At the same time, he continued, the Group notes the measures proposed by the Secretary-General for strengthening the independence of the Ethics Office, contained in paragraph 94 of the report. As recommended by the Advisory Committee, the Group wishes to clarify matters raised in that paragraph, he said. Emphasizing that the Ethics Office plays a very important role, he said the Group believes that revisions to its stature, reporting line and governance structure will significantly impact the overall Organization. Therefore, a comprehensive analysis of all related aspects of the proposal, and other applicable experiences, would help the General Assembly examine the issue. The Group notes the Joint Inspections Unit’s review of the mechanisms and policies addressing conflicts of interest in the United Nations system, he said, recalling that before the report, the Unit only partially examined conflict of interest, covering reviews on oversight, ethics, accountability, procurement and fraud. The Group, therefore, welcomes the system-wide review of existing regulatory frameworks for addressing conflicts of interest, he said.
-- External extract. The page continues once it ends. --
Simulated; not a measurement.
{"formula": "Rb2KHgF6", "space_group": "P-1", "property": "electric field gradients and quadrupole couplings", "method": {"name": "r²SCAN", "program": "dft", "known_error": "In our tests on 74 crystals, none a known magnet or with a U, 83 quadrupole couplings lay typically 10% from the measured ones, but small ones can be far off, and in four salts with nearly degenerate d orbitals Fe's Mössbauer splittings were mostly 1.6 to 3 times too large."}, "notes": ["The gradients are for atoms at rest. Vzz is the tensor's principal value of largest size. A coupling is the size of eQVzz/h, for the isotope's tabulated quadrupole moment Q (Stone, IAEA, INDC(NDS)-0833, 2021). A site's number counts its element's sites in the structure's order. The gradients are calculated with harder PAW data than usual, which can change the gradients at elements other than Hg by about a tenth.", "Spin–orbit coupling is left out, which can move the gradients at and beside Hg. In our tests it moved some heavy elements' by next to nothing, and Bi's in Bi₂Se₃ by over half.", "The gradients are those of the magnetic state, whose order, uneven filling of the orbitals or slight distortion can give a site a gradient or an asymmetry that the structure's symmetry forbids. Where it makes a site's atoms differ, the largest is given. An NQR line leaves out the hyperfine field of that order, which would split it.", "The remaining notes are on the crystal's structure and ground state.", "r²SCAN can choose the wrong magnetic order, or give one to a crystal that really has none."], "caution": "The crystal's structure or ground state is in some doubt; see the notes after the results.", "values": {"sites": {"Rb": {"Vzz_1e21_V_per_m2": -2.15, "asymmetry": 0.1, "isotope": "87Rb", "quadrupole_coupling_size_MHz": 6.92, "highest_NQR_line_MHz": 3.47}, "K": {"Vzz_1e21_V_per_m2": -1.62, "asymmetry": 0.6, "isotope": "39K", "quadrupole_coupling_size_MHz": 2.36, "highest_NQR_line_MHz": 1.25}, "F1": {"Vzz_1e21_V_per_m2": 16.9, "asymmetry": 0.05}, "F2": {"Vzz_1e21_V_per_m2": 3.56, "asymmetry": 0.07}, "F3": {"Vzz_1e21_V_per_m2": 16.3, "asymmetry": 0.04}}}, "structure": {"cell": {"a": 6.132, "b": 6.556, "c": 6.391, "alpha": 118.38, "beta": 90.68, "gamma": 117.25}, "sites": [["Rb", "2i", 0.2516, 0.5004, 0.7345], ["K", "1a", 0, 0, 0], ["Hg", "1f", 0.5, 0, 0.5], ["F", "2i", 0.1883, -0.0125, 0.35], ["F", "2i", 0.2574, 0.5172, 0.2911], ["F", "2i", 0.3687, 0.0243, 0.807]], "relaxed_in": "r²SCAN", "starting_structure": "a calculated one from the Alexandria database"}, "ground_state": {"method": "r²SCAN", "program": "dft", "energy_above_hull_meV_per_atom": 0, "magnetic_order": "ferromagnetic", "kind_of_order_is_decided_in_this_method": false}, "notes_on_the_results": {"notes": ["The remaining notes are on the crystal's structure and ground state.", "The magnetic order is undecided, since the lowest states are too close to rank with confidence.", "The gap depends on the order: in r²SCAN and on the same k-points, another state, with opposed spins and no net moment, has a gap that is 0.13 eV wider.", "In r²SCAN, a gap as narrow as this crystal's is often half the real one, or less."]}, "run_times": {"this_property": ["r²SCAN single point with electric field gradients (10 atoms, 6×6×6 k-mesh, spin-polarised, 800 eV cutoff): 24 s on 16 vCPUs (AMD EPYC)."]}}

LAURA DEMETRIS of the European Union said the bloc welcomes efforts to promote a culture of transparency and accountability within the United Nations, including by ensuring that the Organization is a safe place in which to work. To that extent, the European Union welcomes ongoing efforts to fully investigate alleged wrongdoing under Article 101 of the United Nations Charter, as well as efforts by the Ethics Office to mitigate potential conflicts of interest and protect whistle-blowers, she said, noting that such actions complement efforts to streamline the staff regulations and simplify human resources policies and procedures to ensure that they are well understood and respected. Welcoming the Secretary-General’s vision for human resource management, she said the European Union plans to comment on placement issues in the context of management reform.
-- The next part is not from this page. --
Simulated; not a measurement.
{"formula": "Sr4MgZn", "space_group": "P4/mmm", "property": "surface energy and work function", "of": {"face": "(1 0 1)", "termination": "Sr, with Sr at 0.09 Å and MgZn at 1.46 Å beneath it as cut"}, "method": {"name": "r²SCAN on a slab", "program": "dft", "known_error": "In our r²SCAN tests, work functions were 0.2 eV too low on average and up to 0.7 (37 faces of 16 crystals), and five elements' mean surface energies within 21% of measurement; compounds' are untested."}, "notes": ["The surface stress is rough: in our test on one face of a metal, it went from 0.8 to 1.9 N/m with the mesh and the thickness.", "The cut breaks 16.2 Sr–Sr (3.69 to 4.40 Å), 6.5 Sr–Mg (3.59 Å) and 6.5 Sr–Zn (3.41 Å) bonds per nm², for the two new faces together.", "The slab is bare and stoichiometric. A learned potential (PET-OMat) chose its cut and starting positions, from which r²SCAN relaxed it, with its middle held. A reconstruction may have been missed, and no other thickness was tried."], "caution": "Some of these results are doubtful; see the notes after them.", "structure": {"cell": {"a": 4.055, "c": 14.702}, "sites": [["Sr", "2g", 0, 0, 0.3745], ["Sr", "2h", 0.5, 0.5, 0.1475], ["Mg", "1a", 0, 0, 0], ["Zn", "1d", 0.5, 0.5, 0.5]], "relaxed_in": "r²SCAN", "starting_structure": "a calculated one from the Open Quantum Materials Database", "slab": {"atoms": 24, "thickness_A": 15.6, "surface_cell": {"a": 4.05, "b": 15.25, "gamma": 90.0}}}, "values": {"surface_energy_J_per_m2": 0.58, "work_function_eV": 2.68, "tensile_surface_stress_averaged_over_directions_N_per_m": 0.1, "outer_atoms_move_out_from_slab_middle_A": {"Sr": 0.31}}, "ground_state": {"method": "r²SCAN", "program": "dft", "energy_above_hull_meV_per_atom": 25, "magnetic_order": "none"}, "notes_on_the_results": {"notes": ["Relaxing forms new Sr–Zn bonds of 3.73 Å in place of severed ones.", "It moves Sr atoms by up to 2.0 Å, so the values are of a face that has rearranged, and may no longer end as it was cut."]}, "run_times": {"this_property": ["The learned potential PET-OMat, first guess at the structure, which DFT may not use (6 atoms): 9 s on 4 vCPUs (AMD EPYC).", "The learned potential PET-OMat, screening and relaxations of candidate slabs, 3 runs (at most 112 atoms): from 55 s (1 face) to 4.2 min (13 faces) on 16 vCPUs, summing to 6.3 min.", "r²SCAN relaxation in a fixed cell (6 atoms, 81 k-points, cell with vacuum, 3 steps): 30 s on 4 vCPUs (Intel Xeon).", "r²SCAN relaxation in a fixed cell, 3 runs (cell with vacuum): from 27 s (24 atoms, 27 k-points, 4 steps) to 2.6 min (48 atoms, 18 k-points, 6 steps) on 16 vCPUs, summing to 5.6 min.", "r²SCAN single point, 4 runs (6 atoms): from 32 s (980 k-points) to 72 s (952 k-points) on 4 vCPUs (Intel Xeon), summing to 3.4 min.", "r²SCAN single point, 4 runs: from 15 s (12 atoms, 448 k-points) to 2.4 min (24 atoms, 56 k-points, cell with vacuum) on 16 vCPUs, summing to 5.0 min.", "Together these used 4.8 vCPU-hours.", "These runs were for 4 cuts of its faces together."]}}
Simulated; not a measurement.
{"formula": "Ba3FeSn2O9", "space_group": "P-3m1", "property": "magnetocrystalline anisotropy and orbital moments", "method": {"name": "r²SCAN with spin–orbit coupling, by second variation with a local stand-in for r²SCAN's exchange–correlation kernel in the spins' response", "program": "dft", "known_error": "On 20 ferromagnetic metals in our tests, given their measured structures and orders, it had the measured easy direction for 15 and the anisotropy constant within a factor of two for 10, but another order can reverse its sign."}, "notes": ["The finest k-mesh has 1,944 points, with 118 empty bands and a smearing of 0.1 eV.", "An element's sites are numbered as they come in the structure.", "The remaining notes are on the crystal's structure and ground state.", "r²SCAN+U can choose the wrong magnetic order, or give one to a crystal that really has none."], "caution": "The crystal's structure or ground state is in some doubt; see the notes after the results.", "values": {"anisotropy_constant_MJ_per_m3": null}, "structure": {"cell": {"a": 5.766, "c": 7.081}, "sites": [["Ba", "1a", 0, 0, 0], ["Ba", "2d", "1/3", "2/3", 0.3383], ["Fe", "1b", 0, 0, 0.5], ["Sn", "2d", "1/3", "2/3", 0.8301], ["O", "3e", 0.5, 0, 0], ["O", "6i", 0.1632, 0.8368, 0.6615]], "relaxed_in": "r²SCAN+U (U = 2.5 eV on Fe)", "starting_structure": "a calculated one from the Alexandria database"}, "ground_state": {"method": "r²SCAN+U", "program": "dft", "energy_above_hull_meV_per_atom": 43, "magnetic_order": "ferromagnetic"}, "notes_on_the_results": {"notes": ["None of the figures below is given as a value, since it is an oxide or a halide that comes out as a metal, which is often false and then spoils the anisotropy.", "Spin–orbit coupling is added to the collinear state by second variation. In r²SCAN the spin moments within atomic spheres are Fe 3.39, O2 0.04 μB. This calculation leaves out the U, so its moments and gap differ from the ground state's. The net spin moment gives μ₀M = 0.23 T.", "The easy axis comes out as c. Spins at right angles to it, along a, cost 0.0051 meV per magnetic atom more, so K = 0.0040 MJ/m³, to within about 0.0014 from the k-points and their smearing.", "Orbital moments within atomic spheres, in second variation, with the spins along c and then along a, and positive where parallel to the atom's spin: Fe 0.010 and 0.010 μB.", "The remaining notes are on the crystal's structure and ground state.", "The Fe ions lie on a symmetry axis and, by a rough count from the net moment, may have their d level partly filled, and no run started from a Jahn–Teller distortion that alternates from ion to ion. So r²SCAN+U could have missed a gap that needs such a distortion, or an order of the orbitals or charges.", "The ground state's Fermi level lies about 0.5 eV below a gap of about 1.7 eV, with 1 hole between them for every 15 atoms.", "The crystal comes out as a metal with its U, which suits insulators: a U favours moments, and an order of charges or orbitals that would open a gap can be missed."]}, "run_times": {"this_property": ["r²SCAN single point with force-theorem magnetic anisotropy, 2 runs (15 atoms, 243 k-points, spin-polarised): 32 s and 89 s (1,944-point k-mesh for the non-self-consistent bands) on 16 vCPUs (AMD EPYC).", "pymatgen, Ewald sums of magnetic dipoles: 1 s on 4 vCPUs (Intel Xeon).", "Together these used 32 vCPU-minutes."]}}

BRIAN CONROY (United States) said the Ethics Office serves as a cornerstone for accountability on the part of the United Nations and underpins the Organization’s reform agenda by seeking to foster a culture of integrity and ethical standards. Describing its annual report as a testament to its hard work, the dedication of its staff and the vital nature of its services, he said that includes the successful pre-appointment reviews of senior United Nations officials and the financial disclosure programme. The United States commends the Secretary General’s leadership in strengthening protections from retaliation for people reporting wrongdoing, he said, noting that, in addition to carrying out an updated policy on whistle-blower protection, the actions of the Secretary-General and the efforts of the Ethics Office will help to shape an organizational culture in which all United Nations staff around the world are comfortable in reporting misconduct without fear of reprisals. Member States and the United Nations leadership must take every measure to ensure this transformation, he emphasized. The United States also supports efforts to increase the independence of the Ethics Office as a way to strengthen accountability and performance in the United Nations, he said, adding that his delegation will explore options to that end.